Fastest way to populate a boost::dynamic_bitset<> from a vector of strings

494 Views Asked by At

I am implementing a program that uses huffman encoding to compress a file. I am having trouble writing the bits of the compressed string to another bitset. I have a vector of bytes (8 digit integers), and a vector of strings huffCodes, which is of size 256 that stores bit strings for each index. (For example, 0 is represented by 11, 1 is represented by 11011, etc..)

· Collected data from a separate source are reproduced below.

DFT results

formula; system; method; remark; ¹⁷O NMR quadrupolar coupling parameter C_Q [MHz]; electric field gradient asymmetry parameter
amorphous InGaZnO4 generated with a cooling rate of 270 K/ps; "O atom (bonded to 3 In and 1 Ga; 2.96 Å from the defect) at interstitial H (charge -1; as H on metal; nearest metals Zn at 1.7 Å, In at 1.8 Å, Ga at 3.0 Å, Zn at 3.0 Å and Ga at 3.5 Å)"; r²SCAN; "such values missed their lab check; a learned potential made the glass; usually not the lowest form at this charge"; -2.47; 0.72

* hydroxylated anatase TiO₂(001) at a terminal OH coverage of 4.7 nm⁻², surface Ti atom (bonded to 4 O, and to 2 F of the adsorbate; 1.6 Å below the adsorbate-free surface's top heavy atom; one of 2 alike) beside reacted MoF6 (split into F5MoO (with O from the slab, on Ti) and F (on Ti)), adsorbed at an areal density of 0.78/nm²: r2SCAN+rVV10 (remark: the real surface's full reconstruction is left out; other products may be lower) shortest Ti–O bond 1.76 angstrom, longest Ti–O bond length 2.01 angstrom, minimum Ti–F bond distance to the adsorbed species 1.92 angstrom, d_max(Ti–F) to the adsorbate 2.01 angstrom
* O-terminated TiN(111) (1 ML of O on the sites of the next N layer, with H on one third of the O atoms), surface Ti atom (bonded to 3 O, and to O of the adsorbate; 0.6 Å above the adsorbate-free surface's top heavy atom) beside intact adsorbed OH, adsorbed at an areal density of 1.08/nm²: r2SCAN+rVV10 (remark: an idealized termination; at best metastable, as a reacted form is lower; a bond of the surface opens) shortest Ti–O bond 1.79 angstrom, longest Ti–O bond length 1.97 angstrom, Ti(surface)-O(adsorbate) bond distance 1.81 angstrom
DFT results

GeSi5W3 (Fmm2), -2% uniaxial strain along [001] by MACE-MPA-0 (machine-learned potential) -> cell volume per atom 14 Å³ per atom
rock-salt InN (Fm-3m) by rSCAN -> cell volume per atom 13 Å³ per atom [experiment: InN (P63mc): volume = 15.39 Å³/atom (diffraction)]
CoMn2Ni (Pmmm) by MEAM (force field) -> cell volume per atom 12 Å³ per atom
GeSi3O8 (P2/m), +2% uniaxial strain along [100] by rigid-ion Morse (force field) -> cell volume per atom 9 Å³ per atom
MgSn5O6 (P4mm) by MACE-MPA-0+D3(BJ) (machine-learned potential) -> cell volume per atom 18 Å³ per atom
ZnGeO3 (Ibam) by PBE -> cell volume per atom 14 Å³ per atom
LaLiNi (P-62m), -2.4% uniaxial strain along [0001] by PET-MAD-S 1.6 (machine-learned potential) -> cell volume per atom 20 Å³ per atom
S4Se4V3W (P-6m2) by PBE+D3(BJ) -> cell volume per atom 18 Å³ per atom
CoLa2PdSi4 (Amm2) by PBEsol -> cell volume per atom 18 Å³ per atom
AsBInP (Pmm2) by PBE -> cell volume per atom 20 Å³ per atom
AsBi3Nb2Ta2 (C2), -2% biaxial strain in the (001) plane by LDA -> cell volume per atom 20 Å³ per atom
O6Si2Ti (C222), -0.75% biaxial strain in the (001) plane by MACE-MPA-0 (machine-learned potential) -> cell volume per atom 16 Å³ per atom
InSn (P63/mmc) by r2SCAN -> cell volume per atom 29 Å³ per atom
BNbRe (Fmmm) by MACE-MPA-0 (machine-learned potential) -> cell volume per atom 12 Å³ per atom
HfN5Nb2Zr2 (Immm) by PBEsol -> cell volume per atom 11 Å³ per atom
N8Nb7Zr (C2/m), -1% biaxial strain in the (010) plane by PBE -> cell volume per atom 11 Å³ per atom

Calculated properties

According to DFT (r2SCAN), trigonal Cs3BiPa2O9 (P-3m1) has a hole eff. mass (ab plane) of 1.9 m_0 and a hole effective mass along c of 1.2 m_0.
At the r2SCAN+rVV10 level, rhombohedral YZnPS (R-3m) shows a hole eff. mass (ab plane) of 0.56 m_0 and a hole effective mass along c of 1.2 m_0.
At the r2SCAN+rVV10 level, Rb3NaCe3S8 (R-3m) shows a hole eff. mass (ab plane) of 5.6 m_0 and a hole effective mass along c of 15 m_0.
According to r2SCAN+rVV10, monoclinic K2TlGaI4 (P2/m) has a mh* (7° from a) of 2.0 m_0, an effective mass of holes in the b direction of 3.3 m_0 and a hole effective mass at 7° from the normal to the ab plane of 4.7 m_0.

{"formula": "YSbO4", "sg": "P2/c", "xc": "MACE-MPA-0+D3(BJ) (machine-learned potential)", "incompressibility [GPa]": 120}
Computed values

crystal & symmetry & case & theory & result \\
\hline
Zr4HfAlN6 (zirconium hafnium aluminum nitride) & C2/m, monoclinic & - & PET-OMat-S (machine-learned potential) & volume 13.0 Å³ per atom \\
GdLaO3 (gadolinium lanthanum oxide) & P63/mmc, hexagonal & - & MACE-MPA-0 (machine-learned potential) & bulk modulus 114 GPa \\
MnHgTe2 (manganese mercury telluride) & R-3m, rhombohedral & moments at tetrahedral angles & HSE06 & largest spin moment on one atom 3.914 μB \\
C10H6O6 & C2/c, monoclinic & - & HSE06+D3(BJ) & calculated band gap 3.27 eV \\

formula	symmetry	experiment	theory	strongest IR peak position [cm^-1]	intensity of the strongest IR band [km/mol]	total IR intensity [km/mol]	highest LO frequency of the IR-active modes [cm^-1]
Ga7AlO12	P-1	-	r²SCAN	575	2627	13200	805
GeSi2Se6	C2/c	-	r2SCAN+rVV10 and r2SCAN	412	516	2865	474
C$_6$H$_{16}$Cl$_2$N$_2$O$_3$	No. 4	-	r2SCAN+rVV10 and r2SCAN	3022	2458	17052	3397
La$_2$NiO$_4$	No. 64	-	PBEsol+U	241	2005	5854	671
AuCs$_3$Ge$_4$	No. 59	-	r²SCAN	80	65.4	258	265
LaO$_9$Sb$_3$	No. 63	-	r²SCAN	629	1599	10442	859
FeInO$_6$Te	No. 102	-	r2SCAN+U and HSE06	439	2004	7813	765
Ca$_3$GaN$_3$	No. 176	-	r²SCAN	386	2627	6280	672
CaSb$_4$Te$_7$	No. 164	-	r2SCAN+rVV10 and r2SCAN	62	3397	8268	228
Bi$_2$O$_{11}$Te$_4$	No. 14	-	r²SCAN	569	1969	16871	771
cubic perovskite CaH$_3$Rb	-	-	r²SCAN	472	5292	8425	1231
B$_3$Ba$_4$N$_6$Na	No. 229	-	r²SCAN	1655	6246	11284	1687
BaGd$_2$O$_7$Sc$_2$	No. 136	-	r2SCAN and HSE06	290	2815	12086	717
Ba4Te3Se	Cmmm	-	r2SCAN+rVV10 and r2SCAN	95	229	1231	150
KMnP	No. 129	-	r2SCAN+rVV10 and HSE06	275	529	672	323
C$_6$H$_6$CuN$_5$	No. 59	-	r2SCAN+rVV10 and r2SCAN	2254	2225	3576	3107
Y2Pd2O5	P42/m	-	r²SCAN	456	1631	5818	647
coccinite (HgI$_2$)	-	-	r2SCAN+rVV10 and r2SCAN	101	148	213	133
FeScF6	R-3	-	r2SCAN+U and HSE06	478	1687	3920	678
wurtzite GaAs	P63mc	GaAs (F-43m): zone-centre LO phonon 36 meV, or 290 cm⁻¹ (approximate value)	r²SCAN	266	221	353	287
MgZnSi2P4	I-4	-	r²SCAN	481	1450	3284	512
Al$_2$MgSe$_4$	No. 82	-	r2SCAN+rVV10 and r2SCAN	339	636	2323	408
orthorhombic cesium aluminum chloride (CsAlCl4)	No. 62	-	r2SCAN+rVV10 and r2SCAN	482	284	989	537
BS$_4$SbSn	No. 4	-	r2SCAN+rVV10 and r2SCAN	857	931	3127	915
KO$_{12}$PS$_2$Sb$_2$	No. 2	-	r²SCAN	997	1922	15124	1285
FTl	No. 57	-	r2SCAN+rVV10 and r2SCAN	222	241	603	343
InS$_5$Sr$_2$Ti	No. 36	-	r2SCAN and HSE06	241	483	3624	389
F$_5$MoSr	No. 15	-	r2SCAN+U and HSE06	493	671	1966	615
O$_3$S	No. 14	-	r2SCAN+rVV10 and r2SCAN	322	549	2008	1532
HfLaO$_6$Ta	No. 163	-	r²SCAN	395	3414	10394	687
Bi2InCrO6	P21/c	-	r2SCAN+U and HSE06	390	1651	10367	621
NaMnFe2(PO4)3	C2/c	-	r2SCAN+U and HSE06	925	2771	17140	1182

Task: estimate the WC result for Ag1 Ni1 Ru6 [#10] (remark: doubtful: it includes the strain energy of another functional's geometry).
Answer: enthalpy of formation 0.2 eV/atom

Q: What does hybrid DFT (HSE06) give for CaFe2C2 [I4/mmm] (remark: doubtful: it includes the strain energy of another functional's geometry)?
A: The enthalpy of formation is 0.5 eV/atom.

Q: What does r2SCAN+rVV10 give for C2 O4 Si1 [#15]?
A: The enthalpy of formation is -1.2 eV/atom.

Q: What does SevenNet-l3i5 (machine-learned potential) give for Mo4Mn5CrCo2 [C2/m]?
A: The enthalpy of formation is 0.0 eV/atom.

Q: What does DFT (r2SCAN) give for Al3 Co8 Fe4 Si1 [#221]?
A: The enthalpy of formation is -0.4 eV/atom.

Task: estimate the vdW-DF2 result for B1 Rh6 Sc2 [#225] (remark: doubtful: it includes the strain energy of another functional's geometry).
Answer: enthalpy of formation -0.7 eV/atom

Q: What does RPA@r2SCAN give for Bi2 P2 Ta1 Ti3 [#156]?
A: The enthalpy of formation is -0.7 eV/atom.

Task: estimate the r2SCAN+rVV10 result for PtZn2Ge [P63/mmc] (remark: doubtful: it includes the strain energy of another functional's geometry).
Answer: enthalpy of formation -0.3 eV/atom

Here is my current method:

string compressed = "";
boost::dynamic_bitset<unsigned char> output;

for(byte b : bytes) 
{
    compressed += huffCodes [ ByteToInt(std::to_string(b)) ];
}

output = boost::dynamic_bitset<unsigned char> (compressed);

This goes through each byte and grabs its corresponding string of bits from the huffCodes vector, then appends that string to the compressed string. Once the compressed string is done, it converts it to a bitset. The problem with this method is that it fills the bitset EXTREMELY slowly, because I have 72 million bytes in my vector. I don't like this method though, because it seems unnecessary to populate this enormous string just to convert it into a bitset. What I would prefer is something like this:

boost::dynamic_bitset<unsigned char> output;
string temp = "";
    for(byte b : bytes) 
    {
        temp = huffCodes [ ByteToInt(std::to_string(b)) ];
        output.append(temp);
    }

Obviously this isn't real code, but ideally I would be populating the output bitset while I collect all of the strings from the huffCodes vector. Is it possible to do this through some sort of concatenation or appending of strings to the bitset?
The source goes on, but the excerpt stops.